3) #Fixed bridge (like flat top guitars) against normal tailpieces.
I realise some of this is subjective but any opinions and views would help.
Hope you can help.
Soupy1957
Apr-01-2007, 6:17am
Not being a lifelong mandolin player, but a relative rookie such as yourself, I can't really take each one individually, but I WOULD say, that right now, as a beginner, you'd be wise to simply:
1) Stay within your budget
2) Ensure that the one you buy is "playable"
3) Find a local group of folks you can learn from
and with, so that you can get some instant
feedback.
-Soupy1957
Lefty&French
Apr-01-2007, 6:54am
3) #Fixed bridge (like flat top guitars) against normal tailpieces.
Mandolins (A or F or bowlback) are in the same category as violins, banjos or arch top guitars : Tailpiece with endpin button, and movable bridge.
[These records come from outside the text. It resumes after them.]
Te 10.209 -4.723 4.822
Te 12.981 1.883 6.127
Te 4.378 -1.001 6.207
O 2.573 -0.486 6.22
Te 4.42 4.78 6.221
O 11.318 -3.339 6.267
O 11.224 2.492 6.25
O 9.779 -0.07 6.362
Te 8.636 4.191 6.432
O 9.856 5.722 6.358
Te 8.602 -1.633 6.462
Te 0.023 1.308 6.54
O 1.202 2.888 6.543
O 7.146 -6.518 6.91
O 7.06 -0.718 6.903
O 7.115 5.132 6.878
O 7.232 -3.744 7.021
O 7.251 2.038 7.007
O 7.295 7.896 6.98
O 4.895 -5.218 7.187
O 4.866 0.59 7.225
O 4.922 6.43 7.189
Na 11.594 -1.372 7.937
Na 2.92 -4.244 8.011
O 12.426 0.869 8.108
Na 2.966 1.601 8.088
O 9.282 3.782 8.149
Mo 6.567 6.827 8.139
Mo 6.544 -4.849 8.173
O 3.799 -2 8.157
O 9.288 -2.029 8.161
O 0.675 0.865 8.244
Mo 6.554 0.958 8.174
O 3.833 3.796 8.168
Na 1.505 -1.358 8.347
Na 10.131 1.553 8.27
Na 10.182 -4.24 8.394
O 8.195 0.577 9.117
O 8.196 6.442 9.106
O 8.175 -5.223 9.159
O 5.806 -3.786 9.331
O 5.827 2.039 9.32
O 5.835 7.913 9.279
O 5.959 -6.532 9.404
O 6.002 -0.714 9.44
O 6.001 5.155 9.422
Te 13.095 1.288 9.807
Te 4.45 -1.61 9.874
O 11.894 2.837 9.878
Te 4.474 4.227 9.877
O 3.255 5.759 9.927
O 3.291 -0.04 9.957
O 1.791 -3.341 10.053
Te 8.706 -1.065 10.138
O 10.483 -0.464 10.073
O 1.838 2.49 10.11
Te 8.699 4.767 10.077
Te 0.092 1.832 10.191

One Na vacancy (Mo6Na11O72Te24, charge -1), loosely relaxed in r2SCAN:
113
Lattice="-2.8698 0 10.953 8.679 -8.7125 -0.0543 8.679 8.7125 -0.0543" pbc="T T T"
O 4.046 0.435 0.636
Te 5.777 -4.774 0.713
O 12.658 -2.45 0.705
Te 14.45 -1.9 0.657
Te 5.826 1.035 0.677
O 12.681 3.346 0.734
O 11.322 -5.656 0.861
O 11.251 0.083 0.884
O 11.195 5.862 0.875
Te 10.068 -4.172 0.971
Te 10.071 1.635 0.979
Te 1.334 -1.284 1.064
O 8.542 -5.125 1.385
O 8.527 0.722 1.413
O 8.465 6.49 1.387
O 8.697 -2.023 1.524
O 8.63 -7.883 1.556
O 8.634 3.751 1.58
O 6.307 -6.372 1.745
O 6.321 -0.582 1.708
O 6.246 5.206 1.753
Na 13.029 1.371 2.517
Na 4.245 4.03 2.504
Na 4.277 -1.38 2.564
O 13.86 -0.854 2.62
O 5.266 1.939 2.612
Mo 7.98 -6.754 2.701
O 10.701 -3.793 2.699
O 5.175 -3.75 2.674
Mo 7.975 -0.946 2.684
O 10.728 2.039 2.686
Mo 7.916 4.852 2.717
Na 11.586 -1.58 2.8
O 1.972 -0.997 2.792
Na 11.554 4.299 2.805
O 9.634 -0.584 3.634
O 9.598 -6.37 3.661
O 9.566 5.224 3.677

Avoid "normal" when you're talking about music instruments! http://www.mandolincafe.net/iB_html/non-cgi/emoticons/biggrin.gif
John Flynn
Apr-01-2007, 7:37am
1) #A carved top will tend to provide significantly more volume and a more complex tone that many people prefer. This is somewhat of a generalization, however. Some of the better flat-tops will outshine some of the cheaper arch-tops.
2) #Maple is usually used for carved back applications, it would seem for two reasons. First, it lends itself to a powerful, projective sound and second, it can have great figures in the wood, such a "flames" and "quilts" that look really cool. Rosewood is more often used for flat tops and also produces a powerful sound with a lot of bass. Mahogany is also more often used on flat tops and has a "drier" sound accentuating the mid-range.
3) #I once corresponded with a luthier who used to make mandos with fixed bridges on flat tops. I can tell you, those instruments sounded great! But he finally abandoned the concept. He told me that they don't work well on mandolins because of the high string tension relative to the scale length. That causes structural issues that often lead to major repairs down the road. He said pin-through bridges do work well for longer scale instruments like guitars and octave mandolins. Floating bridges generally work best for mandos. Still, you can find some mandos that have them, like the Ovation line.
Bob DeVellis
Apr-01-2007, 7:38am
1) Carved back/tops against flat back/tops.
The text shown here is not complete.